## Excerpted text:
_ _ _ _ _

There would not be such an industry if women had equal rights in America, but they don’t. Women were excluded from equal protection of the law in 1868 when the Fourteenth Amendment was adopted. To fix this core constitutional defect, the Equal Rights Amendment (ERA) was proposed by Congress in 1972 and finally ratified by the requisite number of states in 2020. This should have made it our Twenty-Eighth Amendment, but it has yet to be validated. A lawsuit I filed earlier this year in Massachusetts federal court to establish the ERA as part of our constitution is pending.

With equal rights for women, courts would be compelled to ban violent porn as a form of torture, a common definition of which is “the infliction of severe pain, physical or mental, or great bodily injury…” Manufacturers would have no defense because people cannot legally consent to torture, which means it would be illegal to make and sell. Without fully equal protection of law women cannot fight violent porn in court because a judge could rule that even torture porn is legal so long as the victim is female. Put simply, all laws, including laws against torture, are not enforced equally on behalf of women so long as women remain second-class citizens subject to second-class legal protections.

_ _ _ _ _

## Set of tasks:
- 1) According to the text on equal rights above, in which court did the writer file a lawsuit to establish the ERA as part of the constitution?
- 2) List every year that the text on equal rights gives in numerals, along with the event it places in that year.

## Recorded information:
_ _ _ _ _

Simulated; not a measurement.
{"material": "amorphous Ge₃₀Se₅₂S₁₈", "family": "selector and phase-change alloys", "design": {"base": "Se", "second": "Ge", "second_percent": 30, "third": "S", "third_percent": 18, "fourth": null, "fourth_percent": 0}, "nominal_atomic_percent": {"Ge": 30.0, "S": 18.0, "Se": 52.0}, "method": "A learned potential (a NEP) cooled 6 melts of about 100 atoms (starting temperature 1200 K) at 0.7 K/ps, under 0.3 GPa, and another, PET-MAD, annealed them. r²SCAN+rVV10 then relaxed each glass's atoms and volume at 0 K. The melts were cooled under a load, which was chosen to bring six trial glasses near their measured densities. So fast a quench leaves more disorder than a real glass has, and the composition may really crystallise or unmix. VASP then calculated the cells in r²SCAN+rVV10 at one k-point, without spin. A cell counts as relaxed if no force is over 0.15 eV/Å. A learned potential proposes how the ions follow a strain or a field, and directions in which it slides are pinned. That can leave one cell's modulus a fifth too high. The moduli are Voigt's averages, an upper bound. Neighbours are counted within 0.4 Å of the sum of their covalent radii but not across four-membered rings, and their means are over the atoms. The mean bond length averages each kind of bond's median. The formation energy is from the elements' crystals and molecules, whose runs had their own cutoff and k-meshes, with no correction. The electrons' responses are plain r²SCAN's. The spectrum is of independent electrons on a finer mesh, with the empty bands raised by HSE06's shift. Tauc's line is fitted where α is 100,000 to 400,000 per cm. The index is at 1550 nm, from that spectrum alone. The index leaves out the defects' absorption, below the Tauc gap or under 0.25 eV in r²SCAN. A nearly gapless cell's index can be a fifth from the others'.", "check_against_measurements": {"summary": "Against measurements on chalcogenide films and glasses, this method's mean error, and its root-mean-square error in a change, were: density 3% low and 4% (32 cases, and 1 with no value); Young's modulus 14% low and 20% (32 cases); index 7% high and 11% (18 cases); dielectric constant κ 4% high and 24% (8 cases, and 2 with no value); Tauc gap 22% low and 29% (27 cases). Over amorphous materials of all sorts, they were 1% high and 2% for 50 bond lengths, and 1% high and 13% for 53 coordination numbers. Between like materials the Tauc gap did no better than predicting no change. There were too few cases to judge dielectric constant κ. No formation energy or thermal conductivity was compared.", "properties": {"density": {"bar": "met", "least_change_taken_as_resolved": "10%"}, "Young's modulus": {"bar": "missed, with an error in a change of 20%, against a bar of 13% and 44% for predicting no change", "least_change_taken_as_resolved": "22%"}, "refractive index": {"bar": "missed, with an error in a change of 11%, against a bar of 3.5% and 22% for predicting no change", "least_change_taken_as_resolved": "13%"}, "mean bond length": {"bar": "missed, with an error in a change of 2.7% among films, against a bar of 2% and 22% for predicting no change", "least_change_taken_as_resolved": "4%"}, "mean coordination number": {"bar": "missed, with an error in a change of 13% (15% among films), against a bar of 10% and 69% for predicting no change", "least_change_taken_as_resolved": "17%"}}, "failed": {"Tauc gap, between like materials": "an error in a change of 29%, against a bar of 9% and 24% for predicting no change"}}, "remarks": ["Tauc's line is fitted to the cells' mean r²SCAN spectrum of independent electrons, raised by that much, where α is 100,000 to 400,000 cm⁻¹."], "density_g_per_cm3": {"mean": 3.748, "standard_error": 0.03, "cells": 6}, "youngs_modulus_gpa": {"mean": 14.433, "standard_error": 0.582, "cells": 6}, "refractive_index": {"mean": 2.359, "standard_error": 0.023, "cells": 4}, "static_dielectric_constant": {"mean": 7.506, "standard_error": 0.137, "cells": 4}, "tauc_gap_ev": {"mean": 1.716, "standard_error": 0.145, "cells": 4}, "mean_coordination": {"mean": 2.593, "standard_error": 0.004, "cells": 6}, "mean_bond_length_angstrom": {"mean": 2.338, "standard_error": 0.002, "cells": 6}, "formation_energy_ev_per_atom": {"mean": -0.197, "standard_error": 0.003, "cells": 6}, "reuss_lower_bound_on_youngs_modulus_gpa": 12.194, "neighbours": {"Ge": {"S": {"number": 1.122, "median_distance_angstrom": 2.242}, "Se": {"number": 2.828, "median_distance_angstrom": 2.379}}, "S": {"Ge": {"number": 1.87, "median_distance_angstrom": 2.242}, "Se": {"number": 0.139, "median_distance_angstrom": 2.216}}, "Se": {"Ge": {"number": 1.631, "median_distance_angstrom": 2.379}, "S": {"number": 0.048, "median_distance_angstrom": 2.216}, "Se": {"number": 0.333, "median_distance_angstrom": 2.348}}}, "spectrum": {"note": "Near and below the gap it includes the defect states that so fast a quench leaves.", "photon_energy_ev": [0.7, 1.2, 1.7, 2.2, 2.7, 3.2, 3.7, 4.2, 4.7], "epsilon_2": [0.0, 0.02, 0.109, 0.742, 1.905, 3.539, 4.604, 4.671, 4.666]}, "notes_on_the_results": {"remarks": ["HSE06's highest filled and lowest empty levels at Γ, which may be a defect's, lie 1.12, 1.45, 2.29, 1.31 eV apart in the cells. It puts the six levels on each side of the gap 0.62 eV further apart, on average, than r²SCAN does.", "The cells' own indices are 2.391, 2.401, 2.302, 2.341, and those cells' mean density is 3.783 g/cm³."]}, "run_times": ["melt and quench on a learned NEP in LAMMPS, and an anneal on PET-MAD-S 1.6, 6 runs (100 atoms): 994 to 1,349 s each on 4 vCPUs (AMD EPYC).", "r²SCAN+rVV10 relaxation in VASP, 6 runs (100 atoms): 357 to 2,075 s each on 16 vCPUs (AMD EPYC).", "r²SCAN response to a field in VASP, 4 runs (100 atoms): 1,412 to 3,936 s each on 16 vCPUs (AMD EPYC, Intel Xeon).", "r²SCAN+rVV10 force constants in VASP, 4 runs (100 atoms): 561 to 956 s each on 16 vCPUs (AMD EPYC, Intel Xeon).", "r²SCAN+rVV10 elastic constants in VASP, 6 runs (100 atoms): 943 to 1,672 s each on 16 vCPUs (AMD EPYC).", "HSE06 levels in VASP, 4 runs (100 atoms): 237 to 318 s each on 16 vCPUs (AMD EPYC).", "r²SCAN optical spectrum in VASP, 4 runs (100 atoms): 472 to 856 s each on 16 vCPUs (AMD EPYC, Intel Xeon)."]}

_ _ _ _ _

## Written answers:
- 1) The writer filed it in Massachusetts federal court.

- 2)
1868: The Fourteenth Amendment was adopted, and women were excluded from equal protection of the law.
1972: The Equal Rights Amendment was proposed by Congress.
2020: The Equal Rights Amendment was ratified by the requisite number of states.